20 August 2012
Scrapping Sunday trading laws ‘is no magic answer’
Government plans to consider relaxing Sunday trading laws on a permanent basis have sparked criticism from groups opposing the measure.
Current legislation means that shops with a floor space of more than 3,000 square feet are normally limited to a maximum trading time of six hours on a Sunday, between the hours of 10am and 6pm.
However, for the duration of the Olympic and Paralympic Games, supermarkets and larger stores have been able to enjoy extended trading hours.
At the time of the extension, the Government stated that it was not considering making the temporary relaxation more permanent.
However, communities secretary Eric Pickles has more recently commented that he is willing to consider looking at the impact of the relaxation on trade.

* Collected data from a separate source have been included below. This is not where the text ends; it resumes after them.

DFT results

monoclinic BiSSbTe2 (P2/m)
functional: rVV10
atomic volume: 32.0 Å^3/atom

Ag3NbS2TeSe (Cm)
functional: vdW-DF3-opt1
atomic volume: 27.7 Å^3/atom

orthorhombic MoNbZr (Imma)
functional: DFT-r2SCAN
atomic volume: 19.2 Å^3/atom

cubic Al2CoIr (Fm-3m)
functional: DFT-HSE06
atomic volume: 12.4 Å^3/atom

tetragonal CrNW (P4/nmm)
functional: DFT (LDA)
atomic volume: 10.3 Å^3/atom

rhombohedral As4Ga2In5Sb3 (R3m), -3.6% [0001] uniaxial strain
functional: DFT-HSE06
atomic volume: 29.1 Å^3/atom

Ga2GeTe (I-42d)
functional: PET-MAD-S 1.6 (machine-learned potential)
atomic volume: 26.4 Å^3/atom

monoclinic RuTaW2 (Pm)
functional: HSE12s
atomic volume: 15.6 Å^3/atom

rhombohedral CaO6WZn2 (R3)
functional: r2SCAN+D3(BJ)
atomic volume: 11.8 Å^3/atom

B6SbP5 (P31m)
functional: DFT-r2SCAN
atomic volume: 12.6 Å^3/atom

AlB2-type B2Zr
functional: HSE12s
atomic volume: 10.1 Å^3/atom
expt.: volume 10.18 Å³/atom (diffraction)

Mg2SbN (R-3m)
functional: r2SCAN+SOC
atomic volume: 16.7 Å^3/atom

tetragonal O10Sr4Ti3 (I4/mmm), +0.5% isotropic strain within the (001) plane
functional: r2SCAN+D3(BJ)
atomic volume: 12.6 Å^3/atom

cubic IrRh3 (Pm-3m)
functional: DFT-PBEsol
atomic volume: 13.6 Å^3/atom

orthorhombic Cd2S5Zn3 (Imm2)
functional: r2SCAN+rVV10
atomic volume: 21.4 Å^3/atom

trigonal HfNTi (P3m1)
functional: DFT-HSE06
atomic volume: 13.9 Å^3/atom

zinc-blende GaN, -1.2% isotropic strain within the (110) plane
functional: DFT-PBEsol
atomic volume: 11.2 Å^3/atom
expt.: unstrained GaN (P63mc): volume 11.52 Å³/atom (diffraction)

VPd3Cu2 (P4/mmm)
functional: MS-PBEl
atomic volume: 13.4 Å^3/atom

orthorhombic CaMgO8Y4 (Amm2)
functional: MACE-MPA-0+D3(BJ) (machine-learned potential)
atomic volume: 13.7 Å^3/atom

hexagonal Al3Cu2La (P6/mmm)
functional: r2SCAN+rVV10
atomic volume: 17.5 Å^3/atom

cubic AgBr6Fr2Lu (Fm-3m)
functional: DFT-PBEsol
atomic volume: 33.7 Å^3/atom

monoclinic CMgN2 (C2/m)
functional: DFT-PBEsol
remark: doubtful: it relaxed to a cell whose proportions differ from the given one's by over 8%
atomic volume: 10.9 Å^3/atom

monoclinic BeCdSe2 (Cm)
functional: DFT-r2SCAN
atomic volume: 22.3 Å^3/atom

LaLuSe2F2 (Amm2)
functional: DFT-PBEsol
atomic volume: 23.1 Å^3/atom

Responding to the news, the chief executive of Sainsbury’s, Justin King, said, ‘Maintaining Sunday’s special status has great merit for our customers and our colleagues, and relaxing Sunday Trading laws is certainly not a magic answer to economic regeneration’.
Meanwhile, the workers’ union Usdaw and the Association of Convenience Stores have commented that longer opening hours ‘won’t put more money in the pockets of shoppers’.
In a joint letter to the Sunday Telegraph, the organisations warned that ‘with margins being squeezed and sales flatlining, the last thing the retail sector needs is increased overheads for little or no return’.